EXERCISE PROMPT: Where the line containing "orthorhombic CaMgTi4O10 (space" appears in the records below, begin there and output each line verbatim through the last line.

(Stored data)
Calculated properties

Measurements on undoped Cs2 Hg3 Se4 (Ibam) find a band gap of 2.1 eV. mTASK predicts that neutral v_{Cs} in Cs2 Hg3 Se4 (#12) (calculated in a cell of 36 atoms) has a calculated widest gap in the density of states around E_F of 2.365 eV and a calculated E_LUMO − E_HOMO of 0.000 eV.

MS2 predicts that neutral P_{As} (site 3 of 3) in Al6 As3 P2 Sb1 (#156) (calculated in a cell of 48 atoms) has a calculated widest gap in the density of states around E_F of 0.827 eV and a calculated E_LUMO − E_HOMO of 0.827 eV.

r2SCAN+D3(BJ)-ATM gives As substituting for S (next to 1 Ag, 2 Y and 1 Zr) in YAgZrS4 (Imma) (1 in 16) a calculated widest gap in the density of states around E_F of 0.419 eV and a calculated E_LUMO − E_HOMO of 0.000 eV.

HSEsol predicts that Se_{Ti} in LT-TiPtGe (1 of 8 replaced) has a calculated widest gap in the density of states around E_F of 1.365 eV and a calculated E_LUMO − E_HOMO of 1.365 eV.

In experiments on InAs (wurtzite, P63mc), the band gap is 0.44 eV (nanostructure, 300 K, polarized photocurrent spectroscopy). HSE06 predicts that Na_{In} in wurtzite indium(III) arsenide (1 of 18 replaced) (remark: doubtful: the moment doesn't fit the electron count, so bands are partly filled on this k-mesh) has a calculated widest gap in the density of states around E_F of 0.235 eV, a calculated E_LUMO − E_HOMO of 0.000 eV, a net spin magnetization integrated over the cell of 0.763 μ_B and a maximum atom-resolved spin moment of 0.113 μ_B.

Experiment gives Sr2SnO4 (Cmce) an optical gap of 4.6 eV (roughly, at an unstated temperature, by optical absorption). HSE06 predicts that distrontium stannate (#64) has a calculated widest gap in the density of states around E_F of 4.678 eV and a calculated E_LUMO − E_HOMO of 4.678 eV.

HSE06 predicts that Ag3 Cl17 I1 K3 Os3 (#1) has a calculated widest gap in the density of states around E_F of 1.484 eV, a calculated E_LUMO − E_HOMO of 1.285 eV and a maximum atom-resolved spin moment of 1.363 μ_B.

HISS gives neutral Br_{i} in Br2 Cs1 F1 Sn1 (#2) (calculated in a cell of 30 atoms) a calculated widest gap in the density of states around E_F of 2.239 eV, a calculated E_LUMO − E_HOMO of 1.318 eV, a net spin magnetization integrated over the cell of 1 μ_B and a maximum atom-resolved spin moment of 0.149 μ_B.

HSEsol predicts that Sc_{Ba} (10-fold site) in tribarium silicate (#140) (1 of 12 replaced) has a calculated widest gap in the density of states around E_F of 3.673 eV, a calculated E_LUMO − E_HOMO of 1.171 eV, a net spin magnetization integrated over the cell of 1 μ_B and a maximum atom-resolved spin moment of 0.067 μ_B.

HSE06 predicts that Al_{Zn} (site 2 of 3) in Mg2 O7 Zn5 (#166) (doped with 20% aluminum) has a calculated widest gap in the density of states around E_F of 0.313 eV and a calculated E_LUMO − E_HOMO of 0.000 eV.

HSE06 predicts that Bi2Al4O9 (Pbam) has a calculated widest gap in the density of states around E_F of 4.120 eV and a calculated E_LUMO − E_HOMO of 4.120 eV.

MS-B86bl gives Ta_{Ca} in orthorhombic calcium zirconium oxide (#62) (1 of 8 replaced) a calculated widest gap in the density of states around E_F of 3.079 eV and a calculated E_LUMO − E_HOMO of 0.740 eV.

DFT results

Within PBEsol, rhombohedral K2LiMoO3F3 (space group R3) is found to have an electron effective mass of 2.93 mₑ.
Al3BAs3Sb (space group Amm2) was studied in PBEsol (remark: doubtful), where its electron effective mass equals 0.19 mₑ.
Within r²SCAN, alpha-BeI2 (space group Ibam) is found to have an electron effective mass of 0.88 mₑ.
Within PBEsol, orthorhombic ordered YTa0.5Nb0.5O4 (space group Pnc2) (at a pressure of 12 GPa) (remark: doubtful) is found to have an electron effective mass of 1.04 mₑ.
Within PBEsol, cubic Pb2AlNbO6 (space group Fm-3m) is found to have an electron effective mass of 0.56 mₑ.
Zn3STe2 (space group P3m1) (-0.5% uniaxial strain along [1-100]) was studied in AK13, where its electron effective mass equals 0.28 mₑ.
Within LDA, monoclinic C7H5AtO2 (space group P21) is found to have an electron effective mass of 4.30 mₑ.
CaBiPO6 (space group P312) was studied in r²SCAN, where its electron effective mass equals 0.50 mₑ.
orthorhombic CaMgTi4O10 (space group Amm2) (+1% axial strain in the [001] direction) was studied in r²SCAN (remark: doubtful), where its electron effective mass equals 1.37 mₑ.
Within PBEsol+D3(BJ), trigonal BAl3P3As (space group P3m1) is found to have an electron effective mass of 0.23 mₑ.
A 2D sheet of lead(II) iodide (-1% equibiaxial in-plane strain) was studied in PBEsol, where its electron effective mass equals 0.25 mₑ.
Within LDA, orthorhombic fluorine (space group Cmce) is found to have an electron effective mass of 3.18 mₑ.
monoclinic tristrontium tungstate (space group C2/m) ((010) biaxial strain, ε = -1%) was studied in r²SCAN, where its electron effective mass equals 1.00 mₑ.
Within LDA, a 2D sheet of ordered SnSe0.75Te0.25 (remark: doubtful) is found to have an electron effective mass of 0.15 mₑ.
Within rev-vdW-DF2, monoclinic Pt5PdS12 (space group C2/m) (+0.8% axial strain in the [100] direction) is found to have an electron effective mass of 0.29 mₑ.
monoclinic MgCd2Te3 (space group Cc) was studied in HSE06, where its electron effective mass equals 0.14 mₑ.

TASK OUTPUT:
orthorhombic CaMgTi4O10 (space group Amm2) (+1% axial strain in the [001] direction) was studied in r²SCAN (remark: doubtful), where its electron effective mass equals 1.37 mₑ.
Within PBEsol+D3(BJ), trigonal BAl3P3As (space group P3m1) is found to have an electron effective mass of 0.23 mₑ.
A 2D sheet of lead(II) iodide (-1% equibiaxial in-plane strain) was studied in PBEsol, where its electron effective mass equals 0.25 mₑ.
Within LDA, orthorhombic fluorine (space group Cmce) is found to have an electron effective mass of 3.18 mₑ.
monoclinic tristrontium tungstate (space group C2/m) ((010) biaxial strain, ε = -1%) was studied in r²SCAN, where its electron effective mass equals 1.00 mₑ.
Within LDA, a 2D sheet of ordered SnSe0.75Te0.25 (remark: doubtful) is found to have an electron effective mass of 0.15 mₑ.
Within rev-vdW-DF2, monoclinic Pt5PdS12 (space group C2/m) (+0.8% axial strain in the [100] direction) is found to have an electron effective mass of 0.29 mₑ.
monoclinic MgCd2Te3 (space group Cc) was studied in HSE06, where its electron effective mass equals 0.14 mₑ.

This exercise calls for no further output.